On February 25, 2015, SFX Entertainment Inc (NASDAQ:SFXE) confirmed that it received a proposal from Robert F.X. Sillerman, the Company’s Chairman and Chief Executive Officer, to negotiate with the Company a transaction whereby Robert F.X. Sillerman would acquire all of the outstanding shares of SFX Entertainment Inc (NASDAQ:SFXE) that he does not already own at a price of $4.75 per share in cash. According to Robert F.X. Sillerman’s proposal, current shareholders will be offered an opportunity to remain as investors in the Company following any such acquisition. Mr. Sillerman currently owns approximately 39.8% of the outstanding common stock of SFX Entertainment.

On May 26, 2015, SFX Entertainment, Inc. announced it has signed a merger agreement whereby an affiliate of Robert F.X. Sillerman, the Company’s Chairman and Chief Executive Officer, will acquire all the outstanding common stock of SFX that he does not already own. Mr. Sillerman owns approximately 37.4 percent of the outstanding common stock of SFX Entertainment. Under the terms of the agreement, SFX stockholders will receive $5.25 in cash for each share of SFX common stock they hold, in a transaction valued at approximately $774 million.

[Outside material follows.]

crystal, space group, theory, result, experiment
Ni4P7, R3, DFT (r2SCAN), density 4.75 g/cm³; energy above competing phases 181 meV/atom; cohesive energy 4.11 eV/atom; states at Fermi level 0.38 per eV per atom, -
MoSb2O6, Fmm2, r2SCANh, volume 14.4 Å³/atom, MoSb2O6 (P-1): volume 14.04 Å³/atom (diffraction)
NaLaS2, P63/mmc, r2SCAN+rVV10, net magnetic moment 0.00 μB/atom, -
InCl, Pnma, r2SCAN+rVV10, formation energy -0.99 eV/atom, InCl (α): formation enthalpy -186.19 kJ/mol (298 K)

On October 14, 2015, Robert F.X. Sillerman delivered a non-binding letter to the Board of Directors of SFX Entertainment, Inc to propose a potential transaction for the Board's consideration. Under the proposed transaction, Mr. Sillerman would be prepared to acquire, through one or more acquisition vehicles, all of the outstanding shares of Common Stock not already beneficially owned by him for up to $3.25 per share in cash; at the same time, stockholders of the Company who wished to retain their equity interest in SFX Entertainment, Inc would have the option to do so, subject to a maximum of 75 shareholders, and roll over their shares into equity interests of the acquiror alongside Mr. Sillerman. Under the Proposed Transaction, each stockholder of SFX Entertainment, Inc (other than those who elect to roll over their shares) would receive at closing (i) an amount per share in cash equal to the sum of $1.75 plus 100% of the amount Mr. Sillerman receives, up to $50MM in the aggregate applied pro rata to all shareholders, for the credit and other support he has provided to the Company, and (ii) a non-tradeable contingent payment right entitling the holder to receive up to an additional $1.00 per share in cash upon future sale of SFX Entertainment, Inc.

Shares of SFX Entertainment, Inc declined from over $11.50 per share in late 2013 to as low as $0.40 per share on September 24, 2015.

On October 19, 2015, NASDAQ:SFXE shares closed at $1.10 per share.